The structure at the top of the club has changed over the last couple of years, of course, and Woodward took a step back from transfer negotiations in 2019, allowing Matt Judge to take charge.
But there was another rejig earlier this year, when John Murtough was installed as the club’s first football director and Darren Fletcher took up a technical director role.
Woodward believed that, with the new structure, he would no longer need to take calls from agents or clubs in relation to the buying and selling of players. United finally had 'football men' in place to look after negotiations.

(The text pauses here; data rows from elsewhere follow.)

Relaxed structures from a DFT study of interstitial H near the interface of amorphous Al2O3 on amorphous SiO2

They can include metastable forms and reference structures, such as a clean host or a free molecule. Learned potentials proposed many of the starting structures, and made any amorphous part.

A periodic cell (Al104HO296Si70, charge +1), relaxed in HSE06:
471
Lattice="11 11 0 -11 11 0 0 0 24.3453" pbc="T T T"
Al 2.14 8.858 0.026
Al 2.459 19.413 0.022
H 5.391 5.694 0.138
Al -5.619 11.906 0.1
Al 5.363 12.047 0.112
O -6.588 13.342 0.087
Al 2.488 13.922 0.123
Al 2.698 2.826 0.191
Si -3.836 7.32 0.236
O 2.939 17.355 0.191
Si 7.055 7.441 0.264
O -6.726 8.703 0.326
O 3.97 8.876 0.303
O 0.983 13.042 0.335
O 1.176 1.923 0.376
Si -2.047 5.082 0.425
O 2.933 6.153 0.356
Al -5.113 14.533 0.382
Si -2.257 16.158 0.377
O 4.065 13.181 0.493
O -8.495 10.305 0.6
Al 6.044 15.753 0.572
O 2.208 10.546 0.685
Al -0.382 2.761 0.827
Al -10.013 11.192 0.773
Al 0.569 11.388 0.904
Al -0.509 13.89 0.85
O -3.468 15.251 1.023
O 5.956 6.633 1.139
O -1.485 1.526 1.202
O -3.304 4.306 1.163
O -4.899 6.478 1.176
Al -1.144 7.731 1.228
O -2.91 8.247 1.236
O 8.072 8.331 1.238
O -1.362 12.428 1.25
Al -1.191 18.733 1.214
O -1.368 5.989 1.632
O 1.767 8.096 1.613
Al 3.724 10.188 1.592
O -1.594 17.02 1.627
Al -7.091 9.919 1.669
O 5.124 11.245 1.73
O -5.916 11.256 1.728
O 1.972 19.029 1.689
O 2.636 14.708 1.756
O 2.745 3.418 1.856
Al 2.404 17.32 1.909
Al 2.363 6.461 1.957
O -5.542 14.928 2.069
O 5.466 15.068 2.065
Al 4.164 13.949 2.17
O -0.017 3.535 2.383
O -0.123 14.552 2.422
O -10.296 10.846 2.528
O -0.523 8.527 2.606
O 0.515 10.892 2.626
Al -2.441 12.207 2.596
Al 8.539 12.264 2.565
O -0.435 19.464 2.574
O -3.508 10.805 2.703
Al -3.606 9.062 2.806
Al 7.426 9.105 2.826
O 7.5 10.851 2.774
O 1.146 16.553 2.836
Al -5.564 6.743 2.892
Al 5.437 6.814 2.851
O -5.24 8.457 2.863
Al 1.2 9.244 2.894
Al -6.892 14.407 2.94
Al -3.875 15.128 2.905
Al -0.724 16.17 2.937
Al 1.285 20.147 2.888
Al -3.848 4.096 3.003
Al -0.654 5.105 3.015
O 1.307 5.494 3.027
O 5.838 8.475 3.029
O -3.865 13.239 3.013
O 7.12 13.267 3.123
Al 1.541 3.621 3.195
O 3.68 6.513 3.18
O -7.892 9.843 3.224
O 3.028 9.907 3.17
Al 1.504 14.718 3.164
O 3.691 17.409 3.182
Al -5.073 11.882 3.257
Al 5.937 11.878 3.262
O 4.41 13.015 3.634
O -2.286 15.41 3.64
O -2.212 4.36 3.69
O -4.62 5.602 3.912
O -6.494 12.981 3.857
O 1.656 13.024 3.863
O -4.73 16.565 3.865
Al 0.356 0.828 3.951
O -1.346 1.352 3.957
Al 0.303 11.938 4.031
O -1.443 12.329 4.037
O 1.66 2.013 4.067
O -2.652 8.365 4.084
O -2.568 19.405 4.066
O 3.034 4.041 4.27
O -0.809 6.259 4.311
Al -0.83 7.989 4.333
O -0.824 17.232 4.312
Al -0.789 18.961 4.325
O 2.711 15.099 4.433
O 0.96 8.549 4.51
O 0.993 19.512 4.524
Al 3.005 5.803 4.737
Al -7.091 10.207 4.73
Al 3.849 10.297 4.677
O -5.412 10.771 4.652
O 5.532 10.856 4.676
Al 3.051 16.759 4.801
Al 3.133 13.358 4.978
Al -7.813 13.184 5.122
Al -1.904 16.168 5.31
Al -1.57 2.405 5.367
O -0.148 3.435 5.364
Al -1.836 5.181 5.352
O -10.735 10.844 5.464
O 0.236 10.904 5.514
Al -1.632 13.316 5.492
O -0.129 14.182 5.468
O 3.546 8.809 5.605
O 2.965 11.542 5.588
O -7.429 8.734 5.652
O -7.98 11.434 5.674
Al -4.82 16.935 5.706
O 4.358 5.721 5.809
Al -4.76 5.915 5.753
Al -3.118 8.196 5.807
Al 7.888 8.195 5.766
O 4.431 16.685 5.816
O -3.045 17.363 5.918
O -2.988 6.372 5.984
Al 1.861 8.332 5.967
O -2.652 14.629 6.036
Al 1.872 19.288 5.994
O -2.606 3.649 6.065
O 1.969 6.58 6.098
O 6.095 7.721 6.143
O -3.024 10.013 6.118
O 7.977 10.03 6.083
O 2.001 17.553 6.143
O -4.887 7.701 6.177
O -1.169 8.338 6.177
Al -4.488 11.003 6.223
Al 6.505 11.023 6.214
O -1.173 19.293 6.175
Al 9.682 10.441 6.42
Al -1.309 10.395 6.482
Al -9.418 11.092 6.633
Al 1.601 11.143 6.62
O -4.456 12.653 6.561
O 6.597 12.654 6.608
O -0.695 5.505 6.742
O 9.547 12.256 6.687
O -7.518 13.972 6.694
O 3.518 13.962 6.676
O -0.738 16.44 6.697
O -1.563 12.187 6.813
Al -6.261 8.474 6.933
Al 4.727 8.525 6.874
Al -0.039 3.941 7.024
Al -0.031 14.902 7.031
O -4.939 15.578 6.961
O 6.114 15.572 7.009
Al -3.926 14.16 7.128
O 5.599 9.992 7.248
Al 7.133 14.156 7.157
Al 4.314 4.568 7.266
O -5.407 9.974 7.254
Al 4.355 15.527 7.265
O -9.318 9.464 7.38
O 1.696 9.499 7.357
Al -1.183 6.918 7.638
Al -1.178 17.885 7.602
O 1.27 1.447 7.692
O 1.533 4.234 7.673
O 1.269 12.441 7.731
O 1.536 15.212 7.686
Al 1.823 5.947 7.838
Al 1.852 16.911 7.878
O -0.858 10.444 8.214
O 10.097 10.495 8.157
Al 2.516 13.797 8.249
Al -0.492 1.315 8.319
Al 2.497 2.815 8.269
O 3.523 5.874 8.329
O 3.568 16.86 8.321
O -0.877 3.108 8.363
Al -0.494 12.293 8.36
O -0.887 14.092 8.38
O 0.467 6.977 8.464
O -2.248 8.118 8.518
O -6.996 8.743 8.55
O 3.999 8.739 8.508
O 0.456 17.924 8.453
O -2.23 19.105 8.505
O -2.305 16.686 8.721
O -2.28 5.699 8.756
O -3.674 14.298 8.927
Al -8.564 9.366 9.039
Al 2.439 9.373 9.022
Al -5.292 9.612 9.007
Al 5.705 9.592 8.991
O 7.372 14.297 8.955
O -6.766 14.613 8.96
O 4.267 14.603 8.965
Al -2.071 9.704 9.246
Al 8.928 9.701 9.206
Al -2.015 4.05 9.347
O -3.682 10.391 9.323
O 7.315 10.373 9.312
Al -2.046 15.039 9.325
Al -3.26 6.994 9.413
Al -3.252 17.995 9.4
O -4.778 7.916 9.62
O 6.221 7.904 9.61
O -5.946 11.125 9.71
O 5.051 11.092 9.717
Al -5.189 14.642 9.829
Al 5.842 14.641 9.831
O 1.914 2.72 9.944
O 1.945 13.709 9.944
O 2.429 10.846 9.974
O -8.58 10.856 9.962
Al 3.701 5.334 10.13
Al 3.738 16.323 10.116
O 1.776 16.438 10.131
O -0.171 1.027 10.157
O 1.747 5.444 10.165
Al 0.684 6.877 10.246
O -0.166 12.021 10.19
Al 0.677 17.852 10.236
O 1.902 8.202 10.309
O 1.892 19.184 10.304
O -5.401 16.282 10.381
O 5.629 16.286 10.378
Al -4.335 11.648 10.516
Al 6.661 11.624 10.508
O 9.529 9.859 10.807
Al -9.432 12.229 10.818
Al 1.584 12.225 10.823
O -1.205 4.15 10.885
O -1.497 9.868 10.856
O -2.709 12.226 10.913
O 8.287 12.206 10.897
O -1.264 15.152 10.875
O -3.221 6.74 11.14
O 4.001 6.86 11.117
Al -6.977 10.831 11.103
Al 4.025 10.815 11.117
O -5.085 13.409 11.104
O 5.918 13.395 11.097
O -3.221 17.728 11.128
O 4.01 17.851 11.113
Al -5.138 6.965 11.22
Al 5.858 6.958 11.208
O -0.685 7.248 11.175
Si -1.356 11.414 11.213
Si 9.647 11.403 11.18
O -0.685 18.24 11.168
Al 1.503 3.952 11.28
Al 1.547 14.943 11.264
Si 2.934 7.972 11.625
Si 2.942 18.966 11.609
O 3.31 4.147 11.68
O 3.342 15.145 11.671
O -7.298 9.308 11.833
O 3.69 9.309 11.881
O -5.201 10.923 11.937
O 5.804 10.914 11.941
Si -1.945 7.067 12.144
O -7.934 11.96 12.07
O 3.077 11.956 12.08
Si -1.947 18.061 12.136
O 0.93 2.355 12.189
O -3.4 3.966 12.206
O 0.949 13.363 12.193
O -3.42 14.979 12.261
Si -1.822 4.28 12.379
Si -1.838 15.282 12.381
O 0.899 4.949 12.606
Si -4.577 13.959 12.606
Si 6.445 13.951 12.588
O 0.925 15.969 12.558
O -0.819 11.625 12.719
O 10.177 11.608 12.691
O 1.994 7.363 12.766
O -4.982 7.76 12.782
O 6.016 7.758 12.766
O 2.019 18.378 12.771
O -1.742 5.74 13.038
O -1.735 16.742 13.037
O -2.415 8.239 13.143
O -2.421 19.233 13.135
Si -0.23 1.99 13.303
Si 3.693 4.02 13.276
Si -0.209 13.007 13.313
O -5.705 14.861 13.33
O 5.327 14.864 13.319
Si 3.724 15.02 13.269
O -1.277 3.183 13.397
O -1.256 14.199 13.397
Si -4.916 11.24 13.498
Si 6.1 11.238 13.498
O -4.158 12.686 13.512
O 6.864 12.683 13.5
Si 1.659 16.979 13.546
Si 1.638 5.977 13.568
Si -7.768 12.096 13.703
Si 3.251 12.098 13.71
Si -3.913 8.409 13.787
Si 7.08 8.401 13.78
O 3.064 5.301 14.043
O -7.894 13.68 13.994
O 3.134 13.686 13.993
O 3.082 16.3 14.026
O -4.106 10.012 14.105
O 6.903 10.006 14.104
O -6.355 11.488 14.183
O 4.666 11.496 14.19
O -8.871 11.206 14.457
O 2.152 11.215 14.478
O 0.694 17.398 14.745
O 0.135 1.72 14.841
O 0.686 6.416 14.774
O 0.162 12.735 14.852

So, in general terms, his departure should not affect that side of the business and given his friend Richard Arnold is a master in commercial activity, that side of the business has been left in good hands too. Arnold has been as key to United's commerical success over the past few years as Woodward has.
Consequently, while Woodward could, in theory, continue in his role until his contract expires at the end of the year, it would make more sense for him to leave in the summer. There is no update on who is in line to replace him but the feeling is the right people are in place to oversee this summer's player recruitment plan and discussions around that have already begun.
Thanks to the structure he put in place, his departure won't cause any panic at Old Trafford. However, it won't provoke any sadness among the fans either.
Woodward may have secured numerous sponsorship deals for United but he didn't deliver a single league title, something he desperately wanted to do. And that is likely to be the bottom line as far as the supporters are concerned.